Great American Irish Fest

The great Americana Irish festival of Frankfort, N.Y. is, as its title might suggest, an ultimate fusion of American summer activity and Irish tradition. The festival, which runs from July 26-28 this year, involves events like the American cultural fad of “sip and paint,” raffles, a zoomobile, and bizarrely, wine slushies, as well as Irish and Scottish traditions like bagpipes, highland games, Mass in the Irish language, and whiskey tasting.

Most significant, however, is the music agenda. This year’s headliners are a powerhouse trio: the High Kings, We Banjo 3, and the Young Dubliners. Not to mention, you can also see Enter the Haggis and, if you are a fan of Irish crooners, Andy Cooney. Much to my excitement, two sister bands will perform this year in central New York, representing the growing and impressive collective of female Irish rock and trad performers gradually. First, the Screaming Orphans, four sisters from Bundoran, Co. Donegal, will take the “contemporary stage” on Friday and Saturday to showcase their new 2019 album, “Life in a Carnival,” which reached number 3 in the Irish iTunes charts. Next up is Searson, a Canadian duo of sisters who first impressed me back during my WFUV/Ceol na nGael Days with their fiery fiddles and Irish step dancing and who will play “the traditional stage” at the festival. True to the festival’s two-part cultural blend, American bands will perform as well, including Hair of the Dog and the American Rogues.
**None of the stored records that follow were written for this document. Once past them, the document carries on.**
monoclinic K2Ga2As3 (space group P21/c)
functional: ML-r²SCAN+rVV10 shifted to the HSE06 gap
predicted energy difference ΔE (absorption onset minus band gap): 0.19 eV

orthorhombic Li2HgBr4 (space group Cmmm)
functional: ML-r²SCAN shifted to the HSE06 gap+SOC
predicted energy difference ΔE (absorption onset minus band gap): 0.40 eV

monoclinic KUI5 (space group C2/c)
functional: ML-r²SCAN+U shifted to the HSE06 gap
predicted energy difference ΔE (absorption onset minus band gap): 0.15 eV

trigonal SrGeV2O8 (space group P-3)
functional: ML-r²SCAN shifted to the HSE06 gap
predicted energy difference ΔE (absorption onset minus band gap): 0.13 eV

orthorhombic BaCrB3O7 (space group Cmme)
functional: ML-r²SCAN+U shifted to the HSE06 gap
predicted energy difference ΔE (absorption onset minus band gap): 0.40 eV

tetragonal Li2UPuO8 (space group I-4)
functional: ML-r²SCAN+U shifted to the HSE06 gap
predicted energy difference ΔE (absorption onset minus band gap): 0.12 eV

hexagonal Sr3AlN3 (space group P63/m)
functional: ML-r²SCAN shifted to the HSE06 gap
predicted energy difference ΔE (absorption onset minus band gap): 0.44 eV

Zn2Fe(HP2O7)(P2O7) (space group P1)
functional: ML-r²SCAN+U shifted to the HSE06 gap
predicted energy difference ΔE (absorption onset minus band gap): 0.06 eV

tetragonal RbH2PSe4 (space group I-42d)
functional: ML-r²SCAN shifted to the HSE06 gap
predicted energy difference ΔE (absorption onset minus band gap): 0.31 eV

monoclinic NaGeB5O9 (space group P21/c)
functional: ML-r²SCAN shifted to the HSE06 gap
predicted energy difference ΔE (absorption onset minus band gap): 0.07 eV

monoclinic KSc(NH2)4 (space group C2/c)
functional: ML-r²SCAN shifted to the HSE06 gap
predicted energy difference ΔE (absorption onset minus band gap): 0.15 eV

orthorhombic GeRuTe (space group Pmn21)
functional: ML-r²SCAN shifted to the HSE06 gap
predicted energy difference ΔE (absorption onset minus band gap): 0.44 eV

This festival remains an occasion for local bands to practice on a larger stage, such as the Blarney Rebel Band and the Comhaltas faction of the area, Craobh Dugan.
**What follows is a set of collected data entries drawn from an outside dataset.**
Surrogate-model predictions for real and hypothetical materials (not calculations)

Co(10-10)/ML PdSe2 contact by ML-r2SCAN+rVV10 -> unrelaxed interfacial cleavage energy 3.57 J m-2
NiSi2(111)/ML ZrS3 contact by ML-r2SCAN+rVV10 -> unrelaxed interfacial cleavage energy 0.37 J m-2
monolayer PdS2 on PtTe by ML-r2SCAN+rVV10 -> unrelaxed interfacial cleavage energy 0.32 J m-2
Ag(111)/ML WS2 contact by ML-r2SCAN+rVV10 -> unrelaxed interfacial cleavage energy 0.63 J m-2
TiC(100)/ML SnO contact by ML-r2SCAN+rVV10 -> unrelaxed interfacial cleavage energy 0.77 J m-2
monolayer MoTe2 on Bi(0001) by ML-r2SCAN+rVV10 -> unrelaxed interfacial cleavage energy 0.30 J m-2
IrTe2/ML WS2 contact by ML-r2SCAN+rVV10 -> unrelaxed interfacial cleavage energy 0.30 J m-2
Ag(111)/ML α-In2Se3 (octahedral In down) contact by ML-r2SCAN+rVV10 -> unrelaxed interfacial cleavage energy 0.87 J m-2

Compound	Space group	System	Method	Remark	Result
(NO2)8Cd(RhF6)7F6	Cmmm	-	ML-DD-r²SCANH with spin-orbit coupling	-	estimated band gap Eg 2.85 eV
amorphous Al56Hf37Zr7 oxide	-	-	ML-r²SCAN+rVV10	a learned potential made the glass	formation energy E_f -3.46 eV atom⁻¹
Li2O11Ta4	#167	neutral Ta vacancy (V(Ta)), Ta-rich	ML-r2SCAN meta-GGA	-	formation energy 15.44 eV
AlCd2NaS4	#121	-	ML-r2SCAN meta-GGA	-	formation energy per atom -1.09 eV atom⁻¹
Ta(110) coating on RuO2(100)	-	-	ML-r²SCAN+rVV10	this method failed a lab check	work of separation 5.53 J m-2
FeMnO6Ti2	#14	-	ML-r²SCAN+U and PBEsol+U	-	clamped-ion dielectric permittivity ε(∞) 6.66
C18H38FeN14Ni	#2	-	ML-r²SCAN+rVV10	without LO-TO splitting	highest Γ-point phonon frequency 3408 cm⁻¹
GeOsZr2	#123	-	ML-r2SCAN meta-GGA	-	formation energy per atom -0.53 eV atom⁻¹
cubic RbH (100)/cubic NaBr (100); ML-r2SCAN+rVV10 (remark: this method failed a lab check); interfacial work of separation: 0.30 J m-2
Ba4Nb2WO12 (R3m), (10-17) surface, from the bulk band edges; ML-r²SCAN; VBM depth below vacuum: 5.68 eV
P6/mmm ThIr5(10-10) on R-3m Bi2Se3(0001); ML-r2SCAN+rVV10 (remark: this method failed a lab check); interfacial work of separation: 1.99 J m-2
SrPt₂Cd₅ (#71), (1 0 3) slab; ML-r²SCAN; surface formation energy: 0.74 J m-2
amorphous Si67Ta25La8 oxide; an ML model of a learned potential; mass density (ρ): 3.75 g cm⁻³
Cs₂NaTaTe₄ (#121); ML-r2SCAN+rVV10; electron effective mass: 0.86 m0
Ti2Pd3 on H-terminated diamond(110); ML-r²SCAN; interface energy E_int: 0.66 J m-2
amorphous Hf47In36Al17 oxynitride with 39% N; ML-r2SCAN+rVV10 (remark: a learned potential made the glass); Young's modulus: 135 GPa
YNiZn₃ (#107); ML-r²SCAN; room-temperature resistivity: 18.9 micro-ohm cm
ordered Mg₀.₅Hg₀.₅S (#115), mercury self-interstitial (Hgᵢ); ML-r2SCAN+rVV10 with HSE06 band edges (remark: further charges may be stable); (+/0) donor level above the valence band: 1.94 eV
Na₂Sb₄S₇ (#166); ML-r²SCAN; estimated band-gap energy: 0.86 eV
La₂HfO₅ (#15), 300 K; ML-r²SCAN; phonon thermal conductivity of the isotopically pure crystal: 2.65 W m-1 K-1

The Great Irish American Festival may be three days of good fun and good music, but this festival also takes its mission very seriously. Their ethos is ultimately one of cultural preservation and exploration—celebrating Irish culture, while also exploring a local, regional history of Irish immigrants to Central New York specifically. According to their own syntax, this festival is not just about fun but about “understanding”—understanding Irish history among the diaspora and, perhaps more importantly, inviting as many visitors as possible to explore and understand Irish music and culture.  Find out more at greatamericanirishfest.com

 

Searson.

 

The Great Irish Fair

If you don’t feel like leaving the city, just wait for September. Celebrating its 38th anniversary, the Great Irish Fair will close off the warm summer weather at Coney Island on Sept. 21. New York Irish rock band, Shilelagh Law, will perform at the Ford Ampitheater in the historic New York setting.

 

Tri-State Area

Although the New Jersey and Connecticut central state Irish fests have already passed, as well as the Bergen County Irish Fest, there are some other festivals in the tri-state area to look forward to for the remainder of the warm months.

The Syracuse Irish Festival, running from Sept. 6-7 in Clinton Square in Syracuse, has a great lineup this year, including Enter the Haggis, Runa, Aoife Scott, new Limerick trad band the Conifers, and an exciting new Americana-Irish trio, One for the Foxes.

My own hometown area puts on the Greater Danbury Irish Festival each year in Danbury, Conn., taking place this year Sept. 20-22. The Mighty Ploughboys and Shilelagh Law will perform, justifying the quick Metro North train ride up from the city.

Having made this list, I’m reminded that we are never at a loss for Irish cultural opportunity in the States. I’m reminded that the fleadh is not just one week in Drogheda but something that extends across the Atlantic, all summer long, in North America. Finally, I’m reminded that the diaspora is just not a social phenomenon or object of sociological study, but an ever-shifting, breathing, living global sound.